I’m thinking about the people who may be acting badly without fully understanding what they’re doing. I’m thinking about people who got dumped, or fired; people who followed all the rules and did what they thought was right and now feel used and empty and alone; people who think they have nothing to show for all those (lost) years of working so hard. These people with broken hearts, and devastated self-esteem are saying, “Fuck it,” as they self-sabotage on a go-big-or-go-home scale. I understand that many people, left with the remains of a career foisted on them, may be experiencing a “minor” nervous breakdown, and are unable to grasp that not only are they ruining their current career/chances, but they are quite possibly sealing off potential future escape hatches.

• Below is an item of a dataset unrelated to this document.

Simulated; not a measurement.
{"formula": "MgIrIn4", "space_group": "Pmma", "property": "optical response and colour of a metal", "method": {"name": "r²SCAN", "program": "dft", "known_error": "In our tests on 21 metals, its reflectance near 633 nm missed the measured one by 4 percentage points in the median, but by 19 to 28 in copper, TiN and AuAl₂, and in an earlier test by 38 in VN."}, "notes": ["The spectrum is that of independent particles, without local fields or spin–orbit coupling. The free electrons' damping isn't calculated, but taken as 0.1 eV. The transitions between bands are smeared by 0.1 eV, and their lifetimes, which would smooth peaks and dips, are left out.", "A reflectance is a flat surface's at normal incidence, and the colour is that of its mirror reflection in daylight. They and ε are means over polarisations. The film is free-standing and has that mean ε, and the sunlight is AM1.5G. The sphere is far smaller than the wavelength, and a value for a range is a mean over photon energy.", "The lowest plasmon is taken as the first energy at which ε₁ rises through zero with an ε₂ under 2, or under 5 if that zero is sharp. The strongest peak of energy loss can lie far higher. Over 8 eV ε₁ often grazes zero, so the plasmon can be many eV wide, and another zero could have counted. Its energy hasn't been tested against measurement."], "structure": {"cell": {"a": 8.92, "b": 4.164, "c": 7.2}, "sites": [["Mg", "2e", 0.25, 0, 0.4318], ["Ir", "2e", 0.25, 0, 0.8025], ["In", "2a", 0, 0, 0], ["In", "2f", 0.25, 0.5, 0.0898], ["In", "4j", 0.0657, 0.5, 0.6826]], "relaxed_in": "r²SCAN", "starting_structure": "a guess, made by putting other elements into another crystal's structure, and relaxing or resizing it with learned potentials"}, "values": {"unscreened_plasma_energy_of_free_electrons_eV": 4.09, "least_unscreened_plasma_energy_over_polarisations_eV": 3.67, "polarisation_of_plasmon_and_onset": "along b", "lowest_plasmon_eV": 12.69, "interband_onset_eV": null, "reflectance_percent": {"450 nm": 63, "550 nm": 62, "633 nm": 61, "650 nm": 61}, "permittivity_at_633_nm": {"ε1": -0.8, "ε2": 32}, "interband_ε2": {"0.5 eV": 43, "0.75 eV": 21, "1 eV": 31, "1.25 eV": 35, "1.5 eV": 38, "2 eV": 32, "3 eV": 18, "5 eV": 5.9}, "plasmonic_quality_−ε1/ε2_at_633_nm": 0.02, "colour_CIELAB": {"L*": 83, "a*": 0, "b*": 0, "C*": 1}, "sunlight_absorbed_by_an_opaque_piece_percent": 39, "daylight_through_a_10_nm_film_percent": 14, "width_of_hyperbolic_range_eV": 0.0, "absorption_of_a_small_sphere_in_water_um2_per_um3": {"400 to 700 nm": 11, "700 to 1350 nm": 3.5}, "mean_interband_ε2_from_800_to_2500_nm": 32}, "ground_state": {"method": "r²SCAN", "program": "dft", "energy_above_hull_meV_per_atom": 28, "magnetic_order": "none"}, "notes_on_the_results": {"notes": ["The free electrons' plasma energy is 4.09 eV (3.7 along a, 4.8 along b and 3.7 along c). The plasmon is given for light polarised along b, where the crystal conducts best. That polarisation's ε₁ first rises through zero at 0.94 eV, but with an ε₂ of 22 that is too damped to count as a plasmon. The lowest zero that is sharp, or has little loss, is the plasmon at 12.69 eV.", "Up to 8 eV, the mean ε₂ of the transitions between bands has a local peak of 39 at 1.6 eV. For light polarised along b, the ε₂ of the transitions between bands is already over 1 at 0.3 eV, the lowest energy that is looked at, so no onset is given. A clear window, in which it stays under 1 just above the plasmon, is looked for only where the plasmon lies under 5 eV.", "At 633 nm, by axis, ε is −4.8 + 38i along a, 3.6 + 28i along b and −1.1 + 30i along c. Depending on the polarisation, it reflects 65% along a, 57% along b and 61% along c, a contrast of 8 points.", "The absorption of a small sphere of it in water has no strong, clear peak between 0.5 and 5 eV, but rises to 84 μm² per μm³ by 5 eV. The sphere's plasmon needs ε₁ near −3.5 and a small ε₂.", "From 1.64 eV to 2.29 eV, ε₁ is negative for one polarisation and positive for another, and that is the widest of several such stretches. But to count as hyperbolic it has to be larger in size than ε₂ in both, and no such range is 0.05 eV wide. Within that stretch it comes nearest at 1.95 eV, where ε is −4.8 + 38i along a, 3.6 + 28i along b and −1.2 + 30i along c.", "The remaining notes are on the crystal's structure and ground state.", "The crystal lies 28 meV per atom above another structure of this formula, one from OQMD in space group I4/mcm."]}, "run_times": {"this_property": ["r²SCAN single point with independent-particle optics (12 atoms, 240 k-points, 120-point k-mesh for the optics, 168 bands, k·p interpolation between the k-points): 3.3 min on 4 vCPUs (Intel Xeon)."]}}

How do you think I know about this? Because law school was three years of pure joy? Because I love being Sallie Mae’s bitch? Because I was totally thrilled to waste 5 years on a dead-and-buried relationship, that ended with a broken engagement, and me being morbidly obese, morbidly broke, and morbidly depressed? You think I don’t have up close and personal experience with bad behavior on larger-than-life scale? I get it. But I also know there’s a time and a place to discuss all of this. Tt’s not on social media, and the only people who deserve to know all the sordid details are the people who are directly, intricately involved.

It’s also important to realize that there is a huge generation gap at work in the professional world, and resentment on both sides as 20-somethings believe that their rapidly shrinking future prospects have been destroyed under debt they were encouraged to take on by older people (i.e. parents/society), while older people, having lost their savings and/or their homes, feel that society negates their experience and worth, meanwhile they can’t afford to retire and kids are taking their jobs. Add to that, many millennials think they should be able to post/say anything as the spirit moves them. However generally the people doing the hiring are in their 40s and 50s, and they see things a bit differently. And what do we do with people behaving in a way we don’t agree with? We punish them. Which means your social media footprint can kill your current and future employment options.

If you’re in pain because you were fired, you were dumped, you were rejected, and you broadcast that on Twitter, for example…realize that you’re letting all the people who told you that you’re nothing win. Your heart is broken, but you don’t have to prove those people right. Keep a diary. Scream and cry in the privacy of your room. Go drinking with your friends, and leave your phones home. Stop punishing yourself for being human, for having a heart that will break, for not trusting your gut, for loving the wrong person. Stop, finally, punishing yourself for being a fat kid, for not speaking good English, for being too brown, for being lonely.

Love yourself enough to forgive yourself. And then grit your teeth, pick yourself up, and despite your wounded, battered heart, leaking blood and bile, choose to create, out of the ashes of your fragile life, a new one, a life that one day will surprise you, sometimes, when you’re on the subway, or doing the dishes, or curled up with a lover who gets you…a life that will surprise you with incandescent moments of pure joy. (I promise.)

But please, stop broadcasting the journey on social media. It’ll only derail you in the long run.